Plaintiffs TZ Manor, LLC, Pondview Corporation, and Parkfield Properties appeal from the dismissal of their amended complaint charging five officials of the New York State Department of Health, as well as the Long Hill Alliance Company, Inc., with violations of substantive due process insofar as they deprived plaintiffs of their full property rights in a 100-bed adult care facility located in Nyack, New York. 1 On de novo review of the challenged dismissal, see Galiano v. Fid. Nat’l Title Ins. Co., 684 F.3d 309, 313 (2d Cir.2012), *84 we consider whether the complaint pleads “enough facts to state a claim to relief that is plausible on its face” to survive a Rule 12(b)(6) motion to dismiss, Bell Atl. Corp. v. Twombly, 550 U.S. 544, 570, 127 S.Ct. 1955, 167 L.Ed.2d 929 (2007); see Ashcroft v. Iqbal, 556 U.S. 662, 677-78, 129 S.Ct. 1937, 173 L.Ed.2d 868 (2009). We assume the parties’ familiarity with the underlying facts and record of prior proceedings, which we discuss only as necessary to explain our decision to affirm substantially for the reasons stated by the district court in its detailed opinion. See TZ Manor, LLC v. Daines, M.D., 815 F.Supp.2d 726 (S.D.N.Y.2011).

To plead a plausible substantive due process claim, a plaintiff must allege facts establishing (1) a cognizable property interest (2) that was invaded in an arbitrary and irrational manner. See O’Mara v. Town of Wappinger, 485 F.3d 693, 700 (2d Cir.2007); Natale v. Town of Ridgefield, 170 F.3d 258, 262-63 (2d Cir.1999). Plaintiffs do not argue that they had a property right to be issued a temporary or permanent license to operate the facility themselves. Insofar as plaintiffs fault the Board defendants for failing to revoke Long Hill Alliance’s license to operate the adult care facility in the period between the end of Long Hill Alliance’s receiver appointment and the grant of an operating license to plaintiffs, we need not here decide whether state law would have permitted plaintiffs to eject Long Hill Alliance from the care facility upon termination of the receivership, or to bring a claim against Long Hill Alliance for rent on a theory of quantum meruit or unjust enrichment. Plaintiffs sought no such relief. In the complicated circumstances presented, plaintiffs fail plausibly to plead that it was arbitrary or irrational for Department of Health officials not to revoke Long Hill Alliance’s operating license until such time as the Department granted an operating license to plaintiffs. See Lombardi v. Whitman, 485 F.3d 73, 81-82 (2d Cir.2007) (holding that conduct “must be outrageous and egregious under the circumstances” to state substantive due process claim); Natale v. Town of Ridgefield, 170 F.3d at 262. Insofar as plaintiffs submit that defendants’ actions deprived them of their property right to close down the adult care facility, the complaint itself makes clear that plaintiffs had no such intent, much less that they communicated it to defendants.

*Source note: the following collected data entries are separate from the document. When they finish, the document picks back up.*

We ran r2SCAN+U on Gd₂V₂O₇ (Fd-3m) and found that its average Bader charge of Gd is 2.17 e, its average Bader charge of V is 2.25 e and its average Bader charge of O is -1.26 e.
We ran DFT-r2SCAN on CaCu₃Al₂ (P6/mmm) and found that its real part ε1 of the complex permittivity for 633 nm light is -5.5 and its imaginary part of the dielectric function at 633 nm is 9.8.
We ran r2SCAN+U on SrCaMnF₆ (P312) and found that its E_form is -3.70 eV/atom.
We ran DFT-r2SCAN on EuCo₂Ga₈ (Pbam) and found that its net magnetization is 0.00 μB per atom.
We ran r2SCAN+rVV10 on CaGaNpCl₆ (P-31c) and found that its Np local moment is 3.68 Bohr magnetons.
When Sr₂UO₂N₂ (I4/mmm) is calculated with DFT-HSE06, the calculated bandgap is 2.22 eV.
When FeCrO₄F (C2/c) is calculated with DFT-HSE06, the largest sphere-integrated Fe moment magnitude is 4.04 Bohr magnetons.
We ran DFT-r2SCAN on Rb₂Sr(SeO₄)₂ (R-3m) and found that its m* of holes parallel to the (001) plane is 6.2 mₑ.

Calculated properties

a (110)-oriented HfNbMnCo surface (F-43m) (t_film = 6.5 Å) was studied in HSE06, where its computed bandgap equals 0.00 eV.
The neutral Ge vacancy (site 1 of 5) in Sn₆Ge₅Si (P3m1) (36 atoms per supercell, pure elements as reference) was studied in HSE06 (remark: doubtful: it includes the strain energy of another functional's geometry), where its defect formation energy equals 0.88 eV.
K substituting for La (next to 6 La and 6 Sc) in La2Sc (R32) (1 in 16) was studied in r2SCAN, where its electronic density of states near the Fermi level (within about 0.4 eV) equals 1.510 states/eV per atom.
a (11-20)-oriented CaPtZn₂ surface (R3m) (t_film = 4.4 Å) was studied in PBEsol (remark: doubtful), where its workfunction equals 3.09 eV.
Within HSE06, the neutral Au vacancy in Cs₄AuBr₃ (Cmmm) (32 atoms per supercell, pure elements as reference) is found to have a defect formation energy of 0.76 eV.
Within r2SCAN+SOC, a (101)-oriented Nb₄VGa₃ surface (I4/mcm) (t_film = 6.7 Å) is found to have an electronic density of states near the Fermi level (within about 0.2 eV) of 0.764 states/eV per atom.
Within PBEsol+D3(BJ), a nanosheet of Sn₂Se₃ (R-3m) (1L nanosheet) is found to have a workfunction of 4.92 eV.
Within HISS, a neutral F interstitial in SrCu2B2O6 (I4/mcm) (44-atom cell) (remark: not the ground state; doubtful) is found to have a computed widest gap in the density of states around EF of 1.992 eV.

Within LDA, Li12TaBi3O16 (R3m) (remark: doubtful: it includes the strain energy of another functional's geometry) is found to have a ΔE_mix vs. I-43m Li3BiO4 and I-43m Li3TaO4 of 2.239 meV per atom.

Task: estimate the HSE06+D3(BJ) result for Br at the I position (BrI) (site 2 of 3) in ZrI2Cl [Amm2] (site fraction 1/16).
Answer: substitution energy E_sub -0.3 eV

Task: estimate the r²SCAN+SOC result for Al at the Ga position (Al_{Ga}) (next to 6 Ga, 3 Nb and 3 V) in Ga2VNb3C2 [P3m1] (site fraction 1/8) (remark: doubtful: it includes the strain energy of another functional's geometry).
Answer: substitution energy E_sub 0.1 eV

Q: What does DFT (LDA) give for Bi substituting for W in WAlO4 [C2/m] (1 in 8) (remark: doubtful: it includes the strain energy of another functional's geometry)?
A: The substitution energy E_sub is 6.3 eV.

Task: estimate the DFT-PBEsol result for O at the N position (ON) (site 3 of 3) in NbTaCN [P3m1] (site fraction 1/12).
Answer: substitution energy E_sub -1.0 eV

Task: estimate the DFT-r2SCAN result for La at the Ca position (LaCa) in Mg3CaBa2 [P4/mmm] (site fraction 1/4).
Answer: substitution energy E_sub -0.1 eV

Task: estimate the r²SCAN+SOC result for Si at the In position (SiIn) in Ga2InLa4 [R-3m] (site fraction 1/4).
Answer: substitution energy E_sub -0.1 eV

Q: What does DFT (LDA) give for O substituting for F (site 1 of 2) in Ba2CdSe2F2 [P-4m2] (1 in 8) (remark: doubtful: it includes the strain energy of another functional's geometry)?
A: The substitution energy E_sub is 3.2 eV.

Task: estimate the DFT-HSE06 result for Si at the Al position (SiAl) in AlIn3AsSb3 [Amm2] (site fraction 1/4).
Answer: substitution energy E_sub 1.8 eV

Q: What does MACE-MPA-0 (machine-learned potential) give for Pt substituting for Ni in HfNiSi2 [P4/nmm] (1 in 8)?
A: The substitution energy E_sub is -0.1 eV.

Task: estimate the DFT-r2SCAN result for Ga at the In position (GaIn) (site 1 of 3) in In2S3 (indium(III) sulfide) [I4_1/amd] (site fraction 1/16).
Answer: substitution energy E_sub 0.3 eV

Q: What does DFT-PBEsol give for Ag at the Cu position (AgCu) in Cu2Pd3W [P4/mmm] (site fraction 1/8)?
A: The substitution energy E_sub is 0.4 eV.

Task: estimate the SevenNet-l3i5+D3(BJ) (machine-learned potential) result for Te substituting for Ta in GdTaO4 [P2/c] (1 in 4).
Answer: substitution energy E_sub 7.0 eV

Moreover, despite plaintiffs’ contention that defendants deprived them of their property right to the rent generated by the adult care facility, we conclude, for the reasons stated by the district court, that plaintiffs fail to plead a plausible property right to such rents either as a matter of contract or state regulation. See TZ Manor, LLC v. Daines, M.D., 815 F.Supp.2d at 741-42. Where plaintiffs cannot point to any clear authority supporting the right they assert, they cannot claim that defendants’ alleged failure to award them the rents at issue so shocked the conscience as to state a constitutional violation. See County of Sacramento v. Lewis, 523 U.S. 833, 846-849, 118 S.Ct. 1708, 140 L.Ed.2d 1043 (1998). In urging otherwise, plaintiffs contend that Long Hill’s lack of maintenance threatened the health, safety, and comfort of the home’s residents, and thus constitutes egregious conduct. Because this allegation nowhere appears in their amended complaint, we need not consider whether an allegation of egregious personal harm to a third party, even if true, is sufficient to demonstrate that a defendant’s interference with a plaintiffs property right is so arbitrary and irrational to violate substantive due process.

We have considered all of plaintiffs’ remaining arguments and find them to be *85 without merit. Accordingly, we AFFIRM the judgment of the district court.

1

. Because plaintiffs abandoned their procedural due process and equal protection challenges in the district court, and have forfeited their takings clause challenge on appeal, see Poupore v. Astrue, 566 F.3d 303, 306 (2d Cir. 2009), we need here address only their substantive due process claim.